Monday, May. 16, 1955
The Lusty Years
When "Diamond Jim" Brady was the towering pinnacle of vulgar glitter . . and Lillian Russell heaved her eternal voluptuousness against the hungry jackal gleam in the tired businessman's eye . . . art in America . . . was merely an adjunct of plush and cut glass . . . Its heart pumped only anemia.
Thus Painter Everett Shinn summed up the turn-of-the-century standards: idealized nudes wrapped in cheesecloth, banal studio models posed in quaint period costumes. Into this world rushed a group of artists who, by the genteel standards of the day, behaved like sandlot hoodlums bent on showing only America's dirty face.
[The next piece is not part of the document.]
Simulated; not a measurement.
{"title": "Electromigration: the electrons' wind on Si as it jumps into a vacancy of HfSi", "method": "Plane-wave PAW DFT, at 570 eV with a Fermi–Dirac smearing of 0.1 eV and no spin–orbit coupling, in a cell of 128 sites at the cold lattice. r²SCAN relaxed this named jump's ends, from shaken starts, and its path, by a nudged elastic band of five images that also tried three routes to the side, and searched its start and top for lower electronic states. Other routes through the crystal weren't searched here. On a spline through that band, and with no further relaxation, 13 images gave self-consistent Hamiltonians on 4×4×4 k-points, which the program projected on s, p and d orbitals on 2×2×2. The highest energy is that of a parabola through the top three. The wind is from our own script, and not from that program. It sets each Hamiltonian into the infinite crystal, solves for the scattered waves at the Fermi level (broadened by 0.06 eV) to all orders, fills them as a current would with one relaxation time for all, and sums their work on the atom and its yielding neighbours. Between images it interpolates the Hamiltonians by a cubic, and takes more points of that wherever the force peaks. PBEsol, RPBE and LAK take the same path, scaled to each one's own volume of the crystal, and start from the same spin state. This is a jump in the bulk, whereas atoms in a thin line mostly move along its boundaries and faces. LAK's energies aren't given.", "our tests": "From cells of 64 sites to ones of 108 or 125, r²SCAN's K changed by 1 to 11% for the own atoms of Al, Cu and Mo, by 9 µΩ·cm (over half of a value near zero) for Rh's, and by 40% for Ni in NiAl. From about 100 sites to twice as many, it changed by 7% for that jump and by 4% for one of Al in CuAl2. Twice as many images changed it by 2% or less for Mn in Cu and Nb in Al3Nb, by 3 and 12 µΩ·cm (17% and nearly all, of values near zero) for Ir in IrAl and Rh in RhSi, and by 6 to 48% for Co in Cu, Rh, Ir, W and Co2Si, whose electronic state seems to switch on the way. A band of 11 images changed it by at most 5% in five crooked jumps, and twice the broadening raised Mo's by 11%. On unrelaxed jumps in PBEsol, a rough second route through the program's own linear response gave the force at the top within about 15% in Cu and Al and 35% in Mo. The single relaxation time is untested, and matters most where electrons and holes nearly cancel.", "lab check": "This method missed its lab check. Against 14 firmly measured effective charges times resistivities, nearly all in noble or simple metals, the main method had the wrong sign in 1 (sodium, whose cold cell distorted), and erred by a factor of 1.7 on average, with a wrong sign counted as tenfold. Against 14 less certain ones it had the wrong sign in 4, and the factor was 3.3. In transition metals its sign was wrong in 3 of 4. Most measurements include the direct force, and laboratories differ severalfold. We found none for Ru, Mo, Rh, Ir, W or a compound.", "host": {"formula": "HfSi", "structure": "FeB type", "space group": "Pnma (62)", "a, b and c in r²SCAN, Å": [6.869, 3.771, 5.227]}, "jump": {"sites": "from the Si site to another", "length, Å": 3.63, "in units of a, b and c": [0.5, 0.0, -0.22], "its path, in r²SCAN": "With its copies this jump leads only along chains. By itself it then carries matter only that way, so K along the jump needn't be that of the drift."}, "result": {"about": "K is the current's work over the whole jump, divided by the jump's length, the charge e and the current density. It's negative where the atom is pushed along the electrons' flow, towards the anode, and K over the metal's resistivity is the wind's part of this jump's effective charge Z*. The field's direct force isn't in it. An element's measured Z* combines all the jumps that carry it through the crystal, and a solute's also has the flow of vacancies around it.", "the wind's coefficient K, in µΩ·cm, for a current along the jump": {"r²SCAN": 107, "PBEsol": 91, "RPBE": 101, "LAK": 109}, "K with the Fermi level 0.05 eV lower and higher, in r²SCAN": [89, 102], "direction": "As calculated, with the current along the jump, the wind pushes it against the electrons' flow in each method, and their range is 18% of their mean. K's real sign may be the opposite, since this method often had the wrong sign against the few, uncertain measurements in transition metals.", "K for other currents, over the jump's length in their direction, in r²SCAN": {"along a": 51}, "the size of its mean force at 10 MA/cm², in r²SCAN, eV/µm": 0.11, "the highest energy over the start, with no current, eV": {"r²SCAN": 3.53, "PBEsol": 3.47, "RPBE": 3.2}, "rates": {"about": "The common logarithm of (kT/h) exp(−E/kT), per second, for this jump once the vacancy is there, with the highest energy as E. The prefactor is assumed, so it may be a power of ten or two off. In our tests, larger cells changed such barriers by up to 7%, or by up to about 2.5 powers of ten at 105 °C.", "105 °C": {"r²SCAN": -34.1, "PBEsol": -33.3, "RPBE": -29.8}, "400 °C": {"r²SCAN": -13.3, "PBEsol": -12.8, "RPBE": -10.8}}}, "along the path, in r²SCAN": {"the atom's progress along the jump at each image, Å": [0.05, 0.27, 0.53, 0.83, 1.15, 1.48, 1.83, 2.17, 2.52, 2.85, 3.14, 3.38, 3.59], "energy at each image, eV": [0.0, 0.23, 0.89, 1.9, 2.89, 3.42, 3.53, 3.37, 2.88, 1.96, 0.93, 0.24, 0.0], "K in each stretch between images, µΩ·cm": [-312, -227, -60, 235, 389, 210, 132, 275, 357, 165, -14, -237], "its nearest atoms in r²SCAN, Å": {"at the start": ["2 Si at 2.46", "1 Hf at 2.66", "2 Hf at 2.67", "2 Hf at 2.71", "1 Hf at 2.85", "1 Hf at 2.93"], "at the top": ["2 Hf at 2.37", "1 Hf at 2.64", "1 Hf at 2.81"]}, "the whole defect's resistivity, µΩ·cm per at.%": {"by our script, with Ziman's formula, along the jump": {"at the start": 101.0, "at the middle image": 127.0}, "at the start, as a mean over directions": {"by that formula": 93.7, "by the program's own solver, in r²SCAN": 102.0}}}, "series": ["The electrons' wind on the host atoms in conductors for wiring"], "structures, in r²SCAN": {"crystal": {"primitive vectors, Å": [[0.0, 3.7706, 0.0], [0.0, 0.0, 5.2267], [6.869, 0.0, 0.0]], "atoms, Å": ["Hf 1.2055 0.9426 1.956", "Hf 5.6635 2.828 3.2708", "Hf 2.229 2.828 4.5693", "Hf 4.64 0.9426 0.6574", "Si 0.2951 0.9426 4.4999", "Si 6.5739 2.828 0.7268", "Si 3.1394 2.828 1.8866", "Si 3.7296 0.9426 3.3401"], "supercell, in primitive vectors": [[0, 0, 2], [2, 2, 1], [-2, 2, -1]]}, "the jump's two sites, Å": [[0.2951, 0.9426, 4.4999], [3.7296, 0.9426, 3.3401]], "the atom and its nearest at the start, from its first site": ["Si 0.043 0.001 -0.029", "Si -0.576 -1.873 1.442", "Si -0.576 1.874 1.443", "Hf 0.892 0 -2.554", "Hf 1.953 1.869 0.068", "Hf 1.953 -1.869 0.068", "Hf -1.508 1.877 -1.226", "Hf -1.508 -1.878 -1.227", "Hf 0.922 0.001 2.684", "Hf -2.525 0.001 1.383", "Si -3.444 0 -1.161", "Si 0.021 3.751 -0.003", "Si 0.02 -3.751 -0.004", "Si 2.886 1.805 -2.533", "Si 2.886 -1.805 -2.532", "Si -0.591 1.883 -3.772", "Si -0.591 -1.882 -3.773", "Si 2.85 -1.883 2.622", "Si 2.85 1.885 2.622", "Hf 4.346 0.001 1.405"], "the atom and its nearest at the top, from its first site": ["Si 1.845 0 -0.104", "Hf 1.977 2.351 0.15", "Hf 1.977 -2.351 0.15", "Hf 0.9 -0.001 -2.571", "Hf 4.248 0 1.359", "Hf 0.947 0 2.638", "Si 2.889 1.855 -2.497", "Si 2.89 -1.855 -2.497", "Si -0.535 1.856 1.367", "Si -0.535 -1.857 1.368", "Si 2.857 1.94 2.648", "Si 2.857 -1.939 2.648", "Hf -1.491 1.891 -1.219", "Hf -1.492 -1.891 -1.219", "Hf 5.355 1.899 -1.219", "Hf 5.355 -1.899 -1.219", "Si -0.092 3.842 0.004", "Si -0.091 -3.842 0.003", "Si 3.506 3.859 -1.226", "Si 3.506 -3.858 -1.226", "Si 3.419 0 4.045"]}, "run_times": ["r²SCAN relaxation of the perfect crystal (8 atoms): 45 s on 8 vCPUs (AMD EPYC).", "r²SCAN relaxations and nudged elastic band in the DFT code (127 atoms): 4,875 s on 16 vCPUs (AMD EPYC).", "r²SCAN relaxations and nudged elastic band in the DFT code (127 atoms): 298 s on one H100.", "r²SCAN single points along a jump, with their models in local orbitals, in the DFT code (127 atoms): 6,249 s on 32 vCPUs (AMD EPYC).", "PBEsol stresses of the perfect crystal, for its volume, in the DFT code (8 atoms): 83 s on 8 vCPUs (AMD EPYC).", "PBEsol single points along a jump, with their models in local orbitals, in the DFT code (127 atoms): 8,860 s on 32 vCPUs (Intel Xeon).", "RPBE stresses of the perfect crystal, for its volume, in the DFT code (8 atoms): 84 s on 8 vCPUs (AMD EPYC).", "RPBE single points along a jump, with their models in local orbitals, in the DFT code (127 atoms): 4,820 s on 32 vCPUs (AMD EPYC).", "LAK stresses of the perfect crystal, for its volume, in the DFT code (8 atoms): 76 s on 8 vCPUs (AMD EPYC).", "LAK single points along a jump, with their models in local orbitals, in the DFT code (127 atoms): 5,220 s on 32 vCPUs (AMD EPYC).", "r²SCAN residual resistivity in the DFT code (127 atoms): 1,075 s on 16 vCPUs (Intel Xeon 6975P-C)."]}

Their talented and dashing leader was Robert Henri, goad and teacher to more than a dozen leading American painters. Last week, with the biggest collection of Henri's work to be shown since 1931 on display at New Jersey's Montclair Art Museum, tribute was rendered to Henri and the days when American art came of age.
After Welsh Rarebit. Born in Cincinnati in 1865, the son of a wild West faro player, Robert Henri (belligerently pronounced Hen-rye) got his early training at the Pennsylvania Academy of the Fine Arts, followed it with eleven years, on and off, of traveling in France, Italy and Spain. Back in Philadelphia in the '90s, Henri was ready for his first circle of converts, a group of Philadelphia newspaper illustrators who made Henri's studio their rendezvous. There, between amateur theatricals, impromptu concerts and Welsh-rarebit feasts, Henri preached a two-fisted approach to painting, drove home his lessons with references to the exciting "modern" works of Courbet and Manet--plus such old masters as Frans Hals, Rembrandt, Goya and Velasquez. Soon his eager listeners, including such star pupils as William Glackens, Everett Shinn. George Luks and John Sloan, were spending their off hours carrying out Henri's advice: "Forget about art and paint pictures of what interests you in life."
As Henri's pupils moved to New York, Henri followed them. Setting up his own school in upper Broadway's Lincoln Arcade, Henri attracted young art students in droves. Henri's school was unquestionably the liveliest art center in New York. Scoffing at "art for art's sake," Henri urged his students to plunge into life, read Whitman and Dostoevsky, go to see Isadora Duncan dance. Students like Guy Pene du Bois and Edward Hopper became Henri enthusiasts. So did Rockwell Kent. Assigned to paint Central Park, Kent is said to have spent the night sleeping on a park bench to get in the right mood. Young George Bellows took to haunting Sharkey's Athletic Club across the street, and was soon turning out prizefighting scenes that set shocked New York critics back on their heels. John Sloan roamed downtown Manhattan's streets and bars, finding there the storytelling incidents that made him the Big City's first big painter.
Up with the Ash Can. With its defiant 1908 show, staged in protest against the academic National Academy of Design, Henri's "Ash Can School"* blew the lid off New York's art world. Critics were horrified, but Manhattanites turned up at the rate of 300 an hour to see paintings of such "unartistic" subjects as dance halls and crowded city streets.
Though the group never showed together again, their revolt made history. It led to Manhattan's first independent show (no jury, no prizes) and paved the way for the 1913 Armory show, a landmark event that first gave the U.S. public the full impact of Europe's postimpressionist, fauve and cubist painters (sensation of the show: Marcel Duchamp's Nude Descending a Staircase).
Down with the Mickey Finn. Ironically, the Armory show also marked the end of Henri's overwhelming influence (although he lived until 1929). As a portraitist, Henri strove to catch "the living instant," and he often said his goal was "to paint the greatest portrait in the world in 30 minutes." His robust bravura can still hold the spectator's eye. But today Henri's surface effects seem thin and superficial, less revolutionary than mannered Manet.
What Henri did was to galvanize a host of painters into facing their native material in their own way, thus giving to realism a fresh meaning and vitality. "Without Henri's and Sloan's prompt and relentless efforts," said one of Henri's former students, "art in America would have imbibed its 'Mickey Finn' of complacency, slept on, hobbled on, sinking lower and lower . . . sugary and perfumed with the heavy odor of preservatives."
* Henri, Sloan, Shinn, Luks, Glackens, Ernest Lawson, Maurice Prendergast and Arthur Davies.